For the passed week I’ve been in my favorite city in the world, Berlin. I lived in the city between the ages 13 and 16, and recognize its impact on my life. It’s been great to see how it changes but always remains energetic. Berlin is magical. There are a few things that make it so special, its Neighborhoods, the food, public transit and of course the people.
The most interesting part of any city are its neighborhoods. Where do people live and why? Most cities have distinct districts where particular things are located, for example a business section, an area with more restaurants, and maybe a neighborhood with more nightlife. What is interesting about Berlin is that each neighborhood feels like its own self contained city; each has its own grocery stores, a park, various types of restaurants, a few businesses and some bars. Because of this, you can live your entire life in the city in just one area of the city. This creates an abundance of cultures within the city, every part of town has a unique feel to it. However, it does make the city feel endless. It is quite a massive city, and since each part of town is its own community most residents end up staying in one part of the city.

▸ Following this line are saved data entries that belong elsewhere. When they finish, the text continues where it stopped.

Ti 2.586 1.489 7.814
Ti 7.761 1.494 7.824
Ti -0.007 2.986 7.813
Ti 5.166 2.981 7.803
Ti -2.588 4.481 7.808
Ti 2.579 4.471 7.809
Ti -0.004 5.982 7.825
Ti 5.172 5.977 7.816
Ti -2.588 7.467 7.828
Ti 2.586 7.466 7.825
Ti 5.172 8.95 7.83
Ti 0 8.951 7.831
N 6.902 2.981 9.05
N 4.307 4.473 9.046
N -0.865 1.506 9.051
N 4.311 1.499 9.057
N 1.732 2.999 9.051
N -0.864 4.482 9.059
N -3.451 5.978 9.062
N 1.725 5.974 9.061
N -0.861 7.465 9.067
N 4.315 7.465 9.068
N -3.451 8.956 9.062
N 1.721 8.959 9.062
Ti 0.87 1.529 10.248
Ti 3.458 0 10.269
Ti 8.606 0.023 10.26
Ti 6.035 1.484 10.295
Ti -1.709 2.989 10.316
Ti 3.449 2.977 10.321
Ti 6.07 4.438 10.268
Ti 0.875 4.495 10.297
Ti -1.709 5.98 10.292
Ti 3.45 5.977 10.254
Ti 0.852 7.478 10.306
Ti 6.034 7.468 10.279
O 5.174 0.005 11.242
O 2.583 1.498 11.238
O 7.753 1.514 11.233
O -0.002 3.004 11.23
O 5.167 2.982 11.229
O 2.586 4.468 11.243
O 7.76 4.472 11.233
O 0.008 5.97 11.244
O -0.029 0.104 11.268
O 5.207 5.864 11.254
O -2.563 7.465 11.325
O 2.567 7.49 11.313
Rh 4.038 6.701 12.746
Rh -4.146 8.063 12.764

A slab (N36O24Rh2Ti48, net moment 1.8 μB), relaxed in r2SCAN+rVV10 with the first 48 atoms held:
110
Lattice="10.3475 0 0 -5.1737 8.9612 0 0 0 27.7" pbc="T T F"
O 1.725 0 2
O 6.898 0 2
O -0.862 1.494 2
O 4.311 1.494 2
O 1.725 2.987 2
O 6.898 2.987 2
O -0.862 4.481 2
O 4.311 4.481 2
O -3.449 5.974 2
O 1.725 5.974 2
O -0.862 7.468 2
O 4.311 7.468 2
Ti 3.449 0 2.95
Ti 8.623 0 2.95
Ti 0.862 1.494 2.95
Ti 6.036 1.494 2.95
Ti -1.725 2.987 2.95
Ti 3.449 2.987 2.95
Ti 0.862 4.481 2.95
Ti 6.036 4.481 2.95
Ti -1.725 5.974 2.95
Ti 3.449 5.974 2.95
Ti -4.312 7.468 2.95
Ti 0.862 7.468 2.95
N 0 0 4.17
N 5.174 0 4.17
N 2.587 1.494 4.17
N 7.761 1.494 4.17
N 0 2.987 4.17
N 5.174 2.987 4.17
N -2.587 4.481 4.17
N 2.587 4.481 4.17
N 0 5.974 4.17
N 5.174 5.974 4.17
N -2.587 7.468 4.17
N 2.587 7.468 4.17
Ti 1.725 0 5.389
Ti 6.898 0 5.389
Ti -0.862 1.494 5.389
Ti 4.311 1.494 5.389
Ti 1.725 2.987 5.389
Ti 6.898 2.987 5.389
Ti -0.862 4.481 5.389
Ti 4.311 4.481 5.389
Ti -3.449 5.974 5.389
Ti 1.725 5.974 5.389
Ti -0.862 7.468 5.389
Ti 4.311 7.468 5.389
N 3.447 0.003 6.607
N 8.63 0.003 6.602
N 0.865 1.5 6.615
N 6.03 1.489 6.597
N -1.719 2.986 6.608
N 3.443 2.986 6.615
N 0.865 4.474 6.614
N 6.032 4.483 6.599
N -1.717 5.971 6.601
N 3.451 5.972 6.61
N -4.308 7.476 6.606
N 0.867 7.46 6.604
Ti -0.001 0.006 7.827
Ti 2.584 1.486 7.833
Ti 7.749 1.489 7.786
Ti 0.006 2.988 7.849
Ti 5.19 2.985 7.8
Ti -2.589 4.486 7.792
Ti 2.589 4.482 7.827
Ti 0.003 5.971 7.821
Ti 5.184 5.983 7.802
Ti -2.571 7.457 7.799
Ti 2.6 7.477 7.793
Ti 0.004 8.948 7.799
N 6.904 -0.001 9.04
N 6.863 2.988 9.021
N 6.893 5.977 9.039
N -0.852 7.458 9.04
N 4.317 7.481 9.046
N 1.726 0.019 9.072
N -0.852 1.493 9.061
N 4.314 1.494 9.05
N 1.72 2.981 9.113
N -0.841 4.482 9.066
N 4.313 4.478 9.052
N 1.721 5.956 9.073
Ti 8.517 2.977 10.194
Ti -1.742 5.956 10.239
Ti 8.636 0.039 10.288
Ti 6.01 1.482 10.292
Ti 3.464 2.989 10.306
Ti 6.015 4.501 10.3
Ti 3.484 6.053 10.27
Ti -4.283 7.497 10.277
Ti 0.887 7.461 10.272
Ti -1.69 8.896 10.267
Ti 0.873 4.442 10.398
Ti 0.911 1.545 10.456
O 0.007 0.008 11.247
O 7.725 1.481 11.212
O 5.208 2.986 11.227
O 7.733 4.486 11.221
O 5.193 5.99 11.219
O -2.577 7.447 11.223
O 2.601 7.493 11.224
O 0.025 8.951 11.218
O 2.704 1.324 11.325
O -0.257 2.923 11.296
O 2.684 4.624 11.28
O -0.018 6.037 11.304
Rh 2.038 2.996 12.342
Rh -0.055 4.434 12.735

A slab (N36O24Rh2Ti48, net moment 4.8 μB), relaxed in r2SCAN+rVV10 with the first 48 atoms held:
110
Lattice="10.3475 0 0 -5.1737 8.9612 0 0 0 27.7" pbc="T T F"
O 1.725 0 2
O 6.898 0 2
O -0.862 1.494 2
O 4.311 1.494 2
O 1.725 2.987 2
O 6.898 2.987 2
O -0.862 4.481 2
O 4.311 4.481 2
O -3.449 5.974 2
O 1.725 5.974 2
O -0.862 7.468 2
O 4.311 7.468 2
Ti 3.449 0 2.95
Ti 8.623 0 2.95
Ti 0.862 1.494 2.95
Ti 6.036 1.494 2.95
Ti -1.725 2.987 2.95
Ti 3.449 2.987 2.95
Ti 0.862 4.481 2.95
Ti 6.036 4.481 2.95
Ti -1.725 5.974 2.95
Ti 3.449 5.974 2.95
Ti -4.312 7.468 2.95
Ti 0.862 7.468 2.95
N 0 0 4.17
N 5.174 0 4.17
N 2.587 1.494 4.17
N 7.761 1.494 4.17
N 0 2.987 4.17
N 5.174 2.987 4.17
N -2.587 4.481 4.17
N 2.587 4.481 4.17
N 0 5.974 4.17
N 5.174 5.974 4.17
N -2.587 7.468 4.17
N 2.587 7.468 4.17
Ti 1.725 0 5.389
Ti 6.898 0 5.389
Ti -0.862 1.494 5.389
Ti 4.311 1.494 5.389
Ti 1.725 2.987 5.389
Ti 6.898 2.987 5.389
Ti -0.862 4.481 5.389
Ti 4.311 4.481 5.389
Ti -3.449 5.974 5.389
Ti 1.725 5.974 5.389
Ti -0.862 7.468 5.389
Ti 4.311 7.468 5.389
N 8.622 0.003 6.609
N 0.861 1.496 6.609
N 6.034 1.491 6.609
N -1.725 2.988 6.607
N 3.448 2.984 6.609
N 0.865 4.481 6.609
N 6.035 4.479 6.605
N -1.723 5.974 6.605
N 3.45 5.974 6.607
N -4.312 7.469 6.605
N 0.865 7.467 6.609
N -1.725 8.96 6.607
Ti 2.583 1.488 7.819
Ti 7.757 1.498 7.819
Ti -0.003 2.992 7.819
Ti 5.175 2.989 7.818
Ti -2.588 4.484 7.815
Ti 2.593 4.481 7.819
Ti -0.003 5.974 7.818
Ti 5.176 5.973 7.816
Ti -2.588 7.464 7.815
Ti 2.593 7.467 7.819
Ti -5.172 8.959 7.817
Ti -0.003 8.956 7.819
N -3.449 5.974 9.049
N 1.728 0.008 9.056
N 6.898 0.001 9.063
N -0.863 1.496 9.063
N 4.311 1.492 9.063
N 1.724 2.987 9.063
N 6.901 2.98 9.057
N -0.857 4.475 9.056
N 4.304 4.48 9.057
N 1.727 5.975 9.063
N -0.857 7.475 9.056
N 4.303 7.47 9.056
Ti 6.025 4.463 10.233
Ti -1.701 5.975 10.233
Ti -4.322 7.489 10.231
Ti 8.624 0.006 10.304
Ti 0.858 1.498 10.308
Ti 6.032 1.493 10.309
Ti -1.728 2.995 10.299
Ti 3.45 2.984 10.304
Ti 0.867 4.485 10.305
Ti 3.457 5.976 10.301
Ti 0.867 7.466 10.305
Ti -1.728 8.956 10.3
O -0.001 0.004 11.232
O 2.583 1.492 11.234
O 7.757 1.496 11.234
O 0.001 2.991 11.235
O 5.173 2.984 11.233
O 2.59 4.48 11.234
O 0.003 5.975 11.233
O 2.591 7.471 11.234
O 0.001 8.958 11.234
O -2.589 4.488 11.281
O 5.181 5.976 11.282
O -2.592 7.46 11.284
Rh 6.897 5.973 12.758
Rh 6.828 5.754 15.091

A slab (N36O24Rh2Ti48, net moment 4.4 μB), relaxed in r2SCAN+rVV10 with the first 48 atoms held:
110
Lattice="10.3475 0 0 -5.1737 8.9612 0 0 0 27.7" pbc="T T F"
O 1.725 0 2
O 6.898 0 2
O -0.862 1.494 2
O 4.311 1.494 2
O 1.725 2.987 2
O 6.898 2.987 2
O -0.862 4.481 2
O 4.311 4.481 2
O -3.449 5.974 2
O 1.725 5.974 2
O -0.862 7.468 2
O 4.311 7.468 2
Ti 3.449 0 2.95
Ti 8.623 0 2.95
Ti 0.862 1.494 2.95
Ti 6.036 1.494 2.95
Ti -1.725 2.987 2.95
Ti 3.449 2.987 2.95
Ti 0.862 4.481 2.95
Ti 6.036 4.481 2.95
Ti -1.725 5.974 2.95
Ti 3.449 5.974 2.95
Ti -4.312 7.468 2.95
Ti 0.862 7.468 2.95
N 0 0 4.17
N 5.174 0 4.17
N 2.587 1.494 4.17
N 7.761 1.494 4.17
N 0 2.987 4.17
N 5.174 2.987 4.17
N -2.587 4.481 4.17
N 2.587 4.481 4.17
N 0 5.974 4.17
N 5.174 5.974 4.17
N -2.587 7.468 4.17
N 2.587 7.468 4.17
Ti 1.725 0 5.389
Ti 6.898 0 5.389
Ti -0.862 1.494 5.389
Ti 4.311 1.494 5.389
Ti 1.725 2.987 5.389
Ti 6.898 2.987 5.389
Ti -0.862 4.481 5.389
Ti 4.311 4.481 5.389
Ti -3.449 5.974 5.389
Ti 1.725 5.974 5.389
Ti -0.862 7.468 5.389
Ti 4.311 7.468 5.389
N 3.45 0.003 6.605
N 8.623 0 6.613
N 0.862 1.495 6.612
N 6.036 1.493 6.612
N -1.724 2.985 6.605
N 3.449 2.987 6.613
N 0.864 4.479 6.605
N 6.034 4.48 6.605
N -1.725 5.974 6.601
N 3.45 5.974 6.612
N 0.864 7.47 6.605
N 6.034 7.469 6.605
Ti 2.591 1.487 7.824
Ti 7.765 1.5 7.824
Ti -0.002 2.992 7.824
Ti 5.178 2.995 7.823
Ti 2.579 4.481 7.824
Ti 7.759 4.478 7.803
Ti 0.003 5.974 7.802
Ti 5.179 5.974 7.824
Ti -2.588 7.471 7.802
Ti 2.579 7.469 7.823
Ti -5.17 8.955 7.823
Ti -0.002 8.958 7.824
N -0.852 4.465 9.034
N 6.879 5.975 9.034
N -0.852 7.485 9.034
N 6.9 0.003 9.066
N -0.86 1.492 9.066
N 4.314 1.496 9.066
N 1.726 2.986 9.066
N 6.901 2.991 9.066
N 4.309 4.482 9.066
N 1.721 5.975 9.066
N 4.309 7.468 9.066
N -3.446 8.958 9.066
Ti -1.724 5.975 10.124
Ti 3.437 0.002 10.303
Ti 8.624 0.003 10.307
Ti 0.851 1.517 10.305
Ti 6.025 1.475 10.303
Ti 3.45 2.989 10.304
Ti 8.61 2.991 10.301
Ti 0.869 4.495 10.303
Ti 6.045 4.471 10.303
Ti 3.474 5.976 10.305
Ti -4.302 7.481 10.301
Ti 0.87 7.459 10.301
O 0.003 0 11.234
O 2.586 1.492 11.234
O 7.761 1.497 11.234
O -0.008 3.002 11.239
O 5.177 2.989 11.234
O 2.585 4.484 11.234
O 5.191 5.975 11.239
O 2.586 7.467 11.234
O -0.008 8.948 11.239
O -2.571 4.509 11.282
O -0.032 5.976 11.285
O -2.569 7.442 11.284
Rh -1.716 5.987 12.829
Rh -1.835 5.848 15.177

Berlin is an amazing city if you’re a hungry person. Because it is so spread out and diverse there is a lot of redundancy; instead of having a Thai restaurant that everyone goes to there is one in each neighborhood. This allows the food scene to thrive, every time I visit my friends take me to some amazing restaurant that I couldn’t have ever found on my own. Each person has a collection of spots that they hide for themselves and reveal only when the time is right. For the most part restaurants take cash, which I assume is mainly for money laundering purposes (for no reason other than that it’s what I want to believe.) Restaurants in the city are well known for keeping their prices relatively low considering the quality of the food. Meals are generally about half the price they are in other major cities.

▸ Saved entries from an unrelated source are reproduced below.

Si 4.258 11.618 6.196
Si -4.29 12.813 6.218
Si 7.882 12.816 6.219
Si -1.792 17.635 6.247
Si 1.819 18.854 6.222
Ge -3.042 21.252 6.195
Ge 0.617 22.54 6.218
Si -0.645 1.825 6.269
Si 3.024 3.046 6.278
Si -0.643 13.998 6.27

One of my favorite parts of the city is the accessibility, you can always get to around. For instance, right now I am staying in a part of town on the fringes of the city, but within 30 minutes I can be standing in front of the Brandenburg Gate. This is only possible because of the public transportation system, and while it’s not perfect, it works unbelievably well even in the winter. In 2019 the BVG (Berliner Verkehrsbetriebe) supported 1,125,000,000 riders on their trips throughout the city.

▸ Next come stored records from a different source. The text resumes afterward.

O -5.694 9.498 13.166
Co -0.004 2.76 13.411
Co -4.784 10.992 13.449
Co -2.361 6.929 13.703
H -1.416 8.678 14.96
N -1.832 7.861 15.42
H -1.123 7.4 15.976
H -2.591 8.177 16.011

A (0001) slab with NH3 added as an adsorbate (24 Co, 3 H, 1 N and 36 O atoms, net moment 24 μB), relaxed in r2SCAN+U with the first 18 atoms held:
64
Lattice="0 8.2563 0 -7.1501 4.1281 0 0 0 22.2866" pbc="T T F"
Co -0.002 0.003 6.305
Co -2.387 4.131 6.305
Co -4.77 8.258 6.305
O -1.553 2.588 6.609
O -4.141 4.176 6.609
O -6.237 5.625 6.61
O -1.469 5.626 6.61
O -3.935 6.715 6.609
O -6.524 8.306 6.61
O -1.757 8.306 6.608
O -3.854 9.754 6.61
O -6.32 10.843 6.611
Co -0.005 2.755 7.601
Co -2.387 6.883 7.601
Co -4.771 11.01 7.601
Co -2.387 1.378 7.786
Co -4.77 5.506 7.786
Co -0.003 5.506 7.786
O -0.743 1.48 8.801
O -3.297 2.751 8.801
O -5.506 4.032 8.801
O -0.736 4.031 8.801
O -3.127 5.608 8.8
O -5.679 6.878 8.799
O -0.915 6.88 8.802
O -3.122 8.161 8.799
O -5.51 9.735 8.801
Co -0.005 0.005 9.713
Co -2.386 4.131 9.709
Co -4.771 8.256 9.709
Co 0 2.754 10.069
Co -2.389 6.883 10.074
Co -4.775 11.011 10.069
O -1.646 2.852 10.981
O -3.861 4.13 10.982
O -6.417 5.41 10.988
O -1.655 5.403 10.98
O -4.037 6.981 10.983
O -6.242 8.259 10.979
O -1.482 8.264 10.98
O -4.031 9.535 10.979
O -6.428 11.11 10.978
Co -2.384 1.382 11.994
Co -4.766 5.503 11.997
Co -0.02 5.518 11.995
Co -2.385 4.127 12.18
Co -0.022 8.242 12.185
Co -4.769 8.262 12.177
O -3.219 8.44 13.149
O -0.924 1.25 13.195
O -3.014 2.707 13.176
O -5.615 4.293 13.178
O -0.843 4.296 13.181
O -3.294 5.374 13.163
O -5.383 6.837 13.185
O -0.657 6.821 13.153
O -5.691 9.514 13.177
Co -7.147 6.88 13.424
Co -4.773 11.009 13.438
Co -2.485 6.893 13.638
H -1.039 6.427 15.648
N -1.794 7.102 15.591
H -1.372 8.026 15.574
H -2.397 7.021 16.399

A (0001) slab (24 Co and 36 O atoms, net moment 24 μB), relaxed in r2SCAN+U with the first 18 atoms held:
60
Lattice="0 8.2563 0 -7.1501 4.1281 0 0 0 22.2866" pbc="T T F"
Co -0.002 0.003 6.305
Co -2.387 4.131 6.305
Co -4.77 8.258 6.305
O -1.553 2.588 6.609
O -4.141 4.176 6.609
O -6.237 5.625 6.61
O -1.469 5.626 6.61
O -3.935 6.715 6.609
O -6.524 8.306 6.61
O -1.757 8.306 6.608
O -3.854 9.754 6.61
O -6.32 10.843 6.611
Co -0.005 2.755 7.601
Co -2.387 6.883 7.601
Co -4.771 11.01 7.601
Co -2.387 1.378 7.786
Co -4.77 5.506 7.786
Co -0.003 5.506 7.786
O -0.743 1.48 8.8
O -3.297 2.751 8.8
O -5.504 4.031 8.801
O -0.738 4.032 8.801
O -3.126 5.608 8.8
O -5.681 6.879 8.8
O -0.913 6.879 8.801
O -3.121 8.16 8.8
O -5.51 9.735 8.801
Co -0.004 0.003 9.71
Co -2.388 4.13 9.71
Co -4.77 8.258 9.71
Co -4.77 2.754 10.072
Co -0.004 2.753 10.071
Co -2.387 6.883 10.071
O -1.654 2.853 10.981
O -3.86 4.134 10.981
O -6.414 5.404 10.981
O -1.648 5.405 10.98
O -4.037 6.981 10.981
O -6.244 8.261 10.98
O -1.476 8.262 10.98
O -4.031 9.532 10.98
O -6.42 11.108 10.98
Co -2.387 1.378 11.996
Co -4.771 5.506 11.995
Co -0.004 5.506 11.995
Co -0.003 0.001 12.18
Co -2.387 4.131 12.18
Co -4.771 8.257 12.18
O -0.921 1.258 13.172
O -3.017 2.707 13.172
O -5.605 4.295 13.172
O -0.839 4.297 13.17
O -3.305 5.388 13.172
O -5.402 6.834 13.172
O -0.634 6.834 13.17
O -3.224 8.424 13.172
O -5.689 9.516 13.17
Co -0.005 2.754 13.476
Co -2.387 6.883 13.476
Co -4.77 11.009 13.477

Public transportation is magic, it moves that many people around an enormous city and manages to be relatively punctual. Some of my most distinct memories living in Berlin were taking train rides across the city. I got to observe all the parts of the city and even better all the weird unique people that make their way here.
I think the most fascinating part of any city are the people who live there. What I’ve noticed here is that while people don’t smile as much, everyone seems to have something going on. When you walk into a friends apartment they always have two or three projects up. To me it’s incredible that everyone seems to be working on something.
What impresses me more is the presence. Everyone knows they are in a city that asks them to be themselves and understand that others are doing that too. Someone who looks conventional in Berlin would look out of place in nearly any other city. The city adapts itself to you, you don’t have to change much of who you are to find a place here. It should be noted that in my interview with Bem Joiner we spoke about how Atlanta does this, but to a far lesser extent. Everyone feels comfortable here,
What it whispers
Every city has its own feeling. Paul Graham wrote about this in an article called Cities and Ambition; to him different cities whisper different truths. I think Berlin has mastered the art of welcoming and screaming “You should be yourself.”